Page 1 of 2
extracting biggest square from a rotated image
Posted: 2018-08-12T06:43:26-07:00
by manit
hi ,
Suppose I have a black canvas of 512x512 size
convert -size 512x512 canvas:black black.png
Now I rotated it to get another images
convert black.png -rotate 30 black-rotated-30degree.png
Now my aim is to cut out biggest black square from this rotated image .
How can I do that ?
It tried to take image center and cut square around it but am not sure what should be the size of biggest black square or whether it is correct way ?
Images are not being shown in the post
Please see .
http://ibb.co/cLsbo9
http://ibb.co/nmkJ1U
http://ibb.co/b2tMMU
Re: extracting biggest square from a rotated image
Posted: 2018-08-12T07:42:03-07:00
by snibgo
manit wrote:...but am not sure what should be the size of biggest black square...
My high-school geometry says that:
W' = W / (sin(A) + cos(A))
where W is the width and height of the unrotated square, W' is the width and height of the new square contained inside, and A is the angle of rotation.
Re: extracting biggest square from a rotated image
Posted: 2018-08-12T08:23:51-07:00
by GeeMack
manit wrote: ↑2018-08-12T06:43:26-07:00Now my aim is to cut out biggest black square from this rotated image . How can I do that ?
Using IM 6.8.9 from a bash shell I can cut out the largest square from a larger rotated square with a command like this...
Code: Select all
squ=853
deg=33
convert -size ${squ}x${squ} xc:green -rotate ${deg} \
-set option:leg "%[fx:${squ}/(cos(${deg}*(pi/180))+sin(${deg}*(pi/180)))]" \
-set option:distort:viewport "%[leg]x%[leg]" \
\( -clone 0 -distort srt 0 \) -gravity center +swap -composite output.png
Set the variables "squ" and "deg" to the width of the original square and the number of degrees of rotation. The output image should be the largest possible square without going outside the bounds of the rotated input image.
Re: extracting biggest square from a rotated image
Posted: 2018-08-12T10:27:12-07:00
by fmw42
I have a bash unix Imagemagick script called autotrim that will do an inner trim. See my link below. No guarantees that it is optimal.
I ran it on your image to do the crop and to show where the crop occurred.

**Task prompt**
In the forum thread on extracting the biggest square from a rotated image, what is the name of fmw42's script that will do an inner trim?

**Records supplied**

C 0.979 7.977 -0.285
H 0.064 8.512 0.005
N 8.101 6.823 0.089
N 3.314 3.843 0.151
N 6.531 10.978 0.193
C 5.609 2.401 0.269
Si 4.633 6.868 0.331
Si 7.435 5.273 0.466
H 6.241 0.311 0.638
N 5.685 5.473 0.622
H 1.494 7.64 0.61
H 10.054 10.599 0.643
H 8.626 7.272 0.838
N 9.046 10.542 0.75
Si 2.841 11.045 0.769
Si 5.768 9.661 0.927
Si 4.856 4.006 0.998
H 5.88 1.826 1.164
N 3.184 1.209 1.251
H 0.626 11.29 1.343
N 4.269 10.245 1.592
H 2.993 8.089 1.67
H 0.367 2.196 1.812
C 3.659 7.247 1.855
C 1.406 10.757 1.896
N 7.025 9.115 1.969
H 1.108 9.705 1.981
H 9.173 4.615 2.143
C 8.078 4.662 2.111
H 3.051 6.368 2.094
H 7.698 3.649 2.309
Si 8.494 9.924 2.293
H 0.591 4.744 2.444
H 6.894 8.241 2.472
H 10.434 11.018 2.522
C 4.263 3.634 2.701
H 4.263 7.502 2.724
Br 9.853 8.149 2.846
Si 3.481 1.938 2.861
H 7.742 5.307 2.933
H 3.541 4.418 2.959
H 5.749 1.253 3.245
Si 0.469 2.536 3.257
N 0.517 4.255 3.33
Si 4.459 10.738 3.263
H 5.049 3.663 3.457
C 4.796 0.975 3.716
H 1.283 7.218 3.688
H 5.783 7.46 3.781
N 8.468 10.877 3.818
H 9.415 2.163 3.872
C 1.996 1.757 4.02
Si 1.753 -0.156 4.09
N 10.297 1.723 4.138
H 3.868 6.12 4.077
N 5.813 10.096 4.225
N 2.973 10.535 4.178
Si 10.226 -0.008 4.265
H 7.178 1.927 4.605
C 1.338 6.823 4.713
Si 0.558 5.113 4.829
N 0.225 11.171 4.757
H 5.158 4.713 4.851
Si 5.735 8.47 4.875
Si 7.114 11.097 4.947
H 9.432 5.777 4.965
Si 3.155 6.797 5.157
H 8.178 8.205 5.228
H 0.767 7.525 5.334
H 9.563 4.057 5.374
Si 5.009 1.295 5.533
C 6.868 1.38 5.505
C 10.033 5.037 5.508
C 4.033 8.393 5.698
Si 2.232 2.552 5.77
Si 3.407 10.188 5.81
N 1.569 4.166 5.875
C 7.316 7.968 5.866
H 7.321 4.582 5.962
H 7.255 6.875 5.963
Si 4.893 4.399 6.272
C 4.043 2.665 6.361
H 9.534 1.927 6.489
N 4.69 -0.075 6.639
H 9.994 5.283 6.573
H 0.193 2.189 6.808
C 6.723 4.174 6.789
C 3.689 5.822 6.769
C 7.306 10.676 6.836
Si 0.746 -0.102 6.91
H 9.949 7.514 6.894
Si 7.242 2.369 7.041
C 1.146 1.697 7.054
C 2.067 10.444 7.078
H 1.622 9.456 7.231
Si 2.073 5.031 7.3
Si 4.195 7.524 7.324
C 8.99 1.895 7.441
H 10.515 7.58 7.377
H 10.166 9.755 7.408
H 1.099 6.133 7.547
Si 7.191 8.885 7.488
C 10.349 10.823 7.581
H 6.986 4.765 7.673
Si 5.862 -0.149 7.934
N 5.671 8.159 7.958
Si 8.847 0.148 8.149
Si 4.461 2.299 8.193
H 9.53 2.507 8.174
C 6.161 1.618 8.379
H 10.8 10.867 8.589
Si 1.592 2.283 8.746
N 2.043 3.981 8.696
N 3.266 8.144 8.703
H 0.706 8.826 8.657
Si 2.963 11.047 8.69
N 4.66 3.878 8.87
C 4.779 10.615 8.906
H 6.924 6.268 9.061
H 5.578 4.12 9.227
H 9.121 8.606 9.157
C 3.144 1.342 9.267
H 7.964 4.083 9.281
Si 4.804 8.804 9.294
C 8.047 8.836 9.253
H 3.282 6.638 9.576
Si 1.835 8.637 9.593
H 0.473 2.083 9.713
Si 3.305 4.345 9.826
C 8.377 0.464 9.99
Si 6.989 1.884 10.052
Si 7.206 7.335 10.058
H 5.153 -0.328 10.216
C 7.908 3.552 10.24
N 2.38 10.196 10.204
N 3.444 5.934 10.299
H 0.659 6.639 10.26
H 9.283 0.935 10.413
H 8.964 3.326 10.469
Si 8.006 10.392 10.451
C 5.519 7.918 10.768
Si 3.71 1.714 11.003

A cell of the film after the reaction, with the volatile product taken out (1 Br, 28 C, 53 H, 22 N and 36 Si atoms), relaxed in r2SCAN+rVV10:
140
Lattice="11.2074 -0.1609 0 -0.1613 11.5685 -0.4409 -0.002 -0.445 11.0987" pbc="T T T"
C 0.986 7.974 -0.28
H 0.067 8.507 0.002
N 3.318 3.838 0.147
N 8.104 6.816 0.085
N 6.539 10.97 0.187
C 5.61 2.392 0.267
Si 4.636 6.862 0.329
Si 7.436 5.266 0.463
H 6.247 0.302 0.625
N 5.687 5.466 0.618
H 1.503 7.654 0.619
H 10.061 10.572 0.638
N 9.051 10.533 0.746
H 8.625 7.266 0.835
Si 2.839 11.042 0.764
Si 5.77 9.656 0.924
Si 4.857 3.999 0.996
N 3.179 1.206 1.248
H 5.88 1.816 1.162
H 0.624 11.283 1.339
N 4.27 10.244 1.585
H 3.005 8.088 1.674
H 0.324 2.211 1.836
C 3.667 7.241 1.855
C 1.406 10.753 1.893
N 7.026 9.108 1.967
H 1.11 9.7 1.982
H 9.171 4.617 2.146
C 8.077 4.658 2.111
H 3.054 6.365 2.091
H 7.704 3.642 2.306
Si 8.494 9.919 2.288
H 0.407 4.76 2.478
H 6.892 8.238 2.476
H 10.436 11.063 2.513
C 4.259 3.632 2.698
H 4.275 7.489 2.722
Br 9.865 8.154 2.836
Si 3.473 1.938 2.858
H 3.536 4.417 2.95
H 7.733 5.301 2.93
H 5.741 1.256 3.241
Si 0.452 2.545 3.281
Si 4.458 10.737 3.258
N 0.499 4.264 3.358
H 5.042 3.662 3.458
C 4.79 0.975 3.713
H 1.305 7.218 3.678
H 5.789 7.458 3.779
N 8.469 10.873 3.812
H 9.408 2.187 3.946
C 1.988 1.761 4.02
Si 1.75 -0.158 4.086
H 3.881 6.116 4.077
N 10.291 1.732 4.182
N 5.813 10.095 4.219
N 2.972 10.533 4.175
Si 10.223 -0.001 4.269
H 7.175 1.924 4.601
C 1.354 6.837 4.709
Si 0.557 5.138 4.847
N 0.224 11.164 4.752
H 5.159 4.707 4.852
H 9.421 5.744 4.868
Si 5.742 8.469 4.872
Si 7.113 11.094 4.941
Si 3.167 6.798 5.155
H 8.19 8.197 5.23
H 0.788 7.551 5.321
Si 5.006 1.293 5.53
C 6.867 1.376 5.502
C 10.049 5.157 5.55
H 9.597 4.165 5.661
C 4.041 8.392 5.697
Si 2.226 2.554 5.771
Si 3.408 10.185 5.806
N 1.559 4.169 5.882
C 7.322 7.963 5.862
H 7.32 4.576 5.959
H 7.257 6.87 5.958
Si 4.894 4.394 6.272
C 4.04 2.663 6.36
H 9.537 1.923 6.49
H 10.03 5.649 6.529
N 4.689 -0.077 6.636
H 0.19 2.183 6.81
C 6.725 4.168 6.787
C 3.692 5.819 6.768
C 7.302 10.67 6.83
Si 0.747 -0.109 6.904
Si 7.242 2.362 7.039
C 1.142 1.692 7.054
C 2.069 10.439 7.074
H 1.624 9.451 7.229
Si 2.074 5.032 7.304
Si 4.199 7.521 7.323
H 10.146 9.731 7.332
C 8.991 1.886 7.44
Si 7.194 8.878 7.483
H 1.104 6.138 7.555
C 10.341 10.791 7.556
H 6.988 4.759 7.671
Si 5.862 -0.155 7.93
N 5.675 8.153 7.957
Si 8.847 0.135 8.142
Si 4.461 2.294 8.19
H 9.528 2.494 8.177
C 6.161 1.612 8.376
H 0.704 8.802 8.647
H 10.784 10.782 8.568
Si 1.592 2.279 8.746
N 2.045 3.977 8.696
N 3.27 8.14 8.701
Si 2.962 11.042 8.686
N 4.661 3.874 8.866
C 4.779 10.609 8.904
H 6.92 6.256 9.062
H 9.129 8.59 9.149
H 5.58 4.115 9.224
C 8.054 8.823 9.245
C 3.144 1.337 9.264
H 7.972 4.072 9.28
Si 4.806 8.799 9.293
H 3.286 6.634 9.574
Si 1.834 8.629 9.587
H 0.475 2.077 9.714
Si 3.308 4.341 9.824
C 8.382 0.453 9.983
Si 6.991 1.875 10.049
Si 7.208 7.326 10.052
H 5.153 -0.331 10.212
C 7.912 3.542 10.24
N 2.376 10.191 10.198
N 3.448 5.929 10.296
H 0.674 6.627 10.276
H 9.289 0.925 10.404
Si 8.014 10.382 10.446
H 8.966 3.314 10.472
C 5.522 7.912 10.765
Si 3.71 1.708 11

A cell of the film after the reaction, with the volatile product taken out (1 Br, 28 C, 53 H, 22 N and 36 Si atoms), relaxed in r2SCAN+rVV10:
140
Lattice="11.2074 -0.1609 0 -0.1613 11.5685 -0.4409 -0.002 -0.445 11.0987" pbc="T T T"
C 0.984 7.972 -0.282
H 0.068 8.507 0.005
N 3.315 3.836 0.148
N 8.101 6.815 0.085
N 6.534 10.967 0.183
C 5.607 2.391 0.268
Si 4.635 6.861 0.329
Si 7.434 5.264 0.464
H 6.252 0.303 0.636
N 5.685 5.464 0.619
H 1.503 7.647 0.614
H 10.057 10.582 0.642
N 9.048 10.535 0.748
H 8.625 7.264 0.833
Si 2.838 11.04 0.764
Si 5.767 9.655 0.923
Si 4.855 3.998 0.996
N 3.175 1.204 1.248
H 5.876 1.815 1.164
H 0.622 11.268 1.338
N 4.27 10.244 1.586
H 3.002 8.087 1.672
H 0.318 2.204 1.84
C 3.665 7.242 1.855
C 1.406 10.746 1.893
N 7.023 9.108 1.967
H 1.118 9.692 1.985
H 9.17 4.615 2.145
C 8.075 4.661 2.113
H 3.053 6.365 2.093
H 7.697 3.648 2.316
Si 8.49 9.917 2.288
H 0.495 4.756 2.469
H 6.89 8.236 2.474
H 10.442 11.088 2.511
C 4.255 3.63 2.698
H 4.272 7.492 2.721
Br 9.864 8.156 2.835
Si 3.469 1.936 2.858
H 3.532 4.416 2.949
H 7.737 5.311 2.929
H 5.738 1.256 3.241
Si 0.446 2.545 3.284
Si 4.456 10.736 3.258
N 0.489 4.263 3.356
H 5.036 3.661 3.459
C 4.787 0.974 3.713
H 1.309 7.216 3.674
H 5.789 7.458 3.779
N 8.47 10.876 3.81
C 1.985 1.758 4.019
H 9.407 2.202 3.967
Si 1.747 -0.16 4.085
H 3.885 6.115 4.077
N 10.289 1.741 4.194
N 5.812 10.094 4.219
N 2.97 10.532 4.175
Si 10.222 0.006 4.27
H 7.173 1.924 4.602
C 1.356 6.833 4.704
Si 0.557 5.136 4.845
N 0.221 11.164 4.753
H 5.162 4.704 4.851
H 9.426 5.758 4.892
Si 5.742 8.468 4.872
Si 7.114 11.093 4.94
Si 3.169 6.795 5.153
H 8.19 8.196 5.231
H 0.79 7.549 5.315
Si 5.004 1.291 5.53
C 6.865 1.375 5.502
C 10.056 5.158 5.56
H 9.594 4.171 5.67
C 4.041 8.39 5.696
Si 2.225 2.553 5.771
Si 3.407 10.184 5.805
N 1.56 4.169 5.882
C 7.322 7.963 5.862
H 7.321 4.574 5.96
H 7.257 6.869 5.959
Si 4.895 4.392 6.272
C 4.039 2.662 6.36
H 9.536 1.92 6.492
H 10.055 5.641 6.545
N 4.687 -0.079 6.635
H 0.188 2.183 6.809
C 6.725 4.165 6.788
C 3.693 5.818 6.767
C 7.301 10.669 6.83
Si 0.745 -0.11 6.905
Si 7.241 2.36 7.04
C 1.141 1.691 7.054
C 2.067 10.438 7.074
H 1.622 9.45 7.229
Si 2.076 5.032 7.304
Si 4.198 7.52 7.322
H 10.147 9.73 7.34
C 8.989 1.884 7.441
Si 7.193 8.877 7.483
H 1.11 6.141 7.554
C 10.34 10.792 7.559
H 6.989 4.757 7.671
Si 5.86 -0.156 7.93
N 5.674 8.152 7.957
Si 8.845 0.133 8.143
Si 4.459 2.292 8.191
H 9.525 2.494 8.178
C 6.159 1.611 8.377
H 0.703 8.8 8.645
H 10.784 10.788 8.57
Si 1.59 2.279 8.746
N 2.044 3.976 8.695
N 3.268 8.137 8.7
Si 2.961 11.041 8.686
N 4.66 3.872 8.868
C 4.777 10.608 8.903
H 6.916 6.255 9.062
H 9.128 8.588 9.15
H 5.579 4.113 9.225
C 8.053 8.822 9.245
C 3.142 1.336 9.265
H 7.969 4.071 9.282
Si 4.804 8.798 9.292
H 3.285 6.633 9.574
Si 1.833 8.627 9.586
H 0.473 2.077 9.715
Si 3.306 4.339 9.824
C 8.38 0.452 9.984
Si 6.989 1.873 10.05
Si 7.206 7.324 10.052
H 5.153 -0.334 10.212
C 7.909 3.54 10.241
N 2.375 10.189 10.198
N 3.446 5.928 10.297
H 0.666 6.628 10.272
H 9.286 0.924 10.405
Si 8.012 10.381 10.446
H 8.964 3.313 10.473
C 5.52 7.911 10.764
Si 3.708 1.707 11

A cell of the film with the gas or its products, at a minimum along the reaction's path (1 Br, 28 C, 55 H, 22 N and 36 Si atoms), relaxed in r2SCAN+rVV10:
142
Lattice="11.2505 -0.0813 -0.3651 -0.0861 11.3931 0.3412 -0.3669 0.3356 11.7494" pbc="T T T"
Si 6.932 0.349 -0.056
Si 10.924 7.988 0.113
H 3.461 0.755 0.197
C 9.298 3.877 0.21
H 5.895 1.34 0.339
H 0.109 5.826 0.283
Si 3.972 6.267 0.332
Si 2.483 8.62 0.345
H 8.943 2.848 0.35
Si 5.38 8.948 0.366
H 9.244 9.563 0.444
N 9.431 8.596 0.683
Si 8.108 7.476 0.924
N 0.956 9.207 0.862
N 2.579 7.041 1.022
N -0.059 6.426 1.091
H 9.368 4.325 1.201
N 3.87 9.372 1.159
H 5.994 5.125 1.285
C 6.565 8.307 1.641
C 5.136 5.656 1.712
H 8.782 11.116 1.675
C 7.707 11.266 1.841
H 9.627 6.204 2.04
Si 1.308 6.64 2.13
H 7.719 0.733 2.179
H 4.549 4.913 2.272
N 8.688 6.536 2.278
Si 0.88 9.495 2.55
Si 5.698 7.054 2.846
H 9.278 9.31 2.791
Si 7.054 9.755 2.765
H -0.116 10.555 2.78
Si 3.897 9.269 2.934
H 10.95 4.544 3.008
N 0.502 7.902 3.108
H 1.969 1.072 3.255
N 2.098 5.629 3.255
H 4.136 2.937 3.368
N 2.357 9.88 3.38
H 5.232 11.315 3.387
H 9.662 0.997 3.542
H 9.342 4.141 3.592
H 1.742 4.759 3.646
N 4.173 7.625 3.586
C 8.592 9.182 3.648
C 5.387 10.24 3.566
C 10.406 4.142 3.865
Si 8.547 7.315 3.852
H 10.707 3.101 3.995
N 6.866 6.943 4.152
C 1.829 0.863 4.321
H 5.269 1.997 4.371
C 4.41 2.682 4.401
Si 3.027 6.564 4.422
C 9.327 0.597 4.505
H 8.271 0.865 4.638
H 0.828 1.227 4.578
H 6.043 4.852 4.578
H 5.416 10.106 4.657
Si 0.284 7.938 4.82
Si 9.494 10.135 4.942
Si 1.763 10.455 4.919
H 6.484 6.892 5.091
C 9.984 6.931 5.114
H 9.889 1.109 5.298
Si 2.959 1.938 5.282
Si 4.95 4.223 5.331
C 0.054 9.772 5.313
Si 10.489 5.15 5.434
N 1.874 7.445 5.388
N 1.883 3.248 5.528
N 3.624 5.371 5.554
H 0.962 2.905 5.787
H 8.263 4.463 6.151
Si 2.29 4.6 6.478
C 9.264 4.425 6.604
H 7.877 9.235 6.56
C 8.959 9.45 6.609
C 2.402 9.961 6.601
N 0.729 5.241 6.712
H 4.997 10.68 6.717
N 3.517 1.328 6.849
H 6.385 2.911 6.764
H 9.506 3.368 6.795
Si 9.86 7.798 6.84
C 5.563 3.611 7
Si 2.087 8.062 6.982
H 6.776 5.984 7.057
Si 0.596 9.96 7.131
Si 3.695 10.973 7.392
H 0.655 5.935 7.462
H 8.894 0.545 7.567
H 4.228 7.44 7.629
Si 4.191 2.654 7.838
C 0.397 8.196 7.798
H 6.344 8.366 7.941
C 3.001 4.116 8.129
Si 6.334 4.962 8.062
Si 9.284 10.533 8.093
N 8.991 6.993 8.152
C 3.288 7.403 8.198
Si 9.227 5.25 8.27
H 6.372 11.157 8.447
H 2.119 3.771 8.696
C -0.094 10.651 8.72
N 6.006 8.568 8.883
H 6.002 1.741 9.038
H 10.509 4.972 8.991
N 3.777 10.426 9.039
H 7.968 3.395 9.119
C 7.792 4.482 9.137
Si 3.575 5.667 9.058
H 0.232 11.608 9.134
N 5.31 5.803 9.176
C 4.943 1.83 9.308
Si 3.472 8.726 9.549
Si 0.42 8.941 9.513
C 8.396 9.762 9.54
Si 6.586 10.116 9.482
Si 8.827 7.909 9.666
Si 5.897 7.235 10.005
H 4.901 2.53 10.154
N 10.497 8.115 10.174
Si 4.197 11.588 10.269
H 2.401 1.634 10.407
N 1.941 8.913 10.363
H 8.914 10.238 10.377
H 7.517 1.425 10.789
H 9.208 1.521 10.848
C 2.976 5.368 10.818
C 2.811 0.764 10.941
Si 7.651 5.068 10.906
H 1.878 5.34 10.87
C 7.595 6.981 10.887
Br 10.6 1.174 10.985
H 3.321 4.341 11.014
C 4.487 7.919 10.986
C 5.682 10.698 11.069
H 1.92 11.428 11.373
H 9.93 4.159 11.519
H 6.36 4.593 11.472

**Answer for this exercise**
autotrim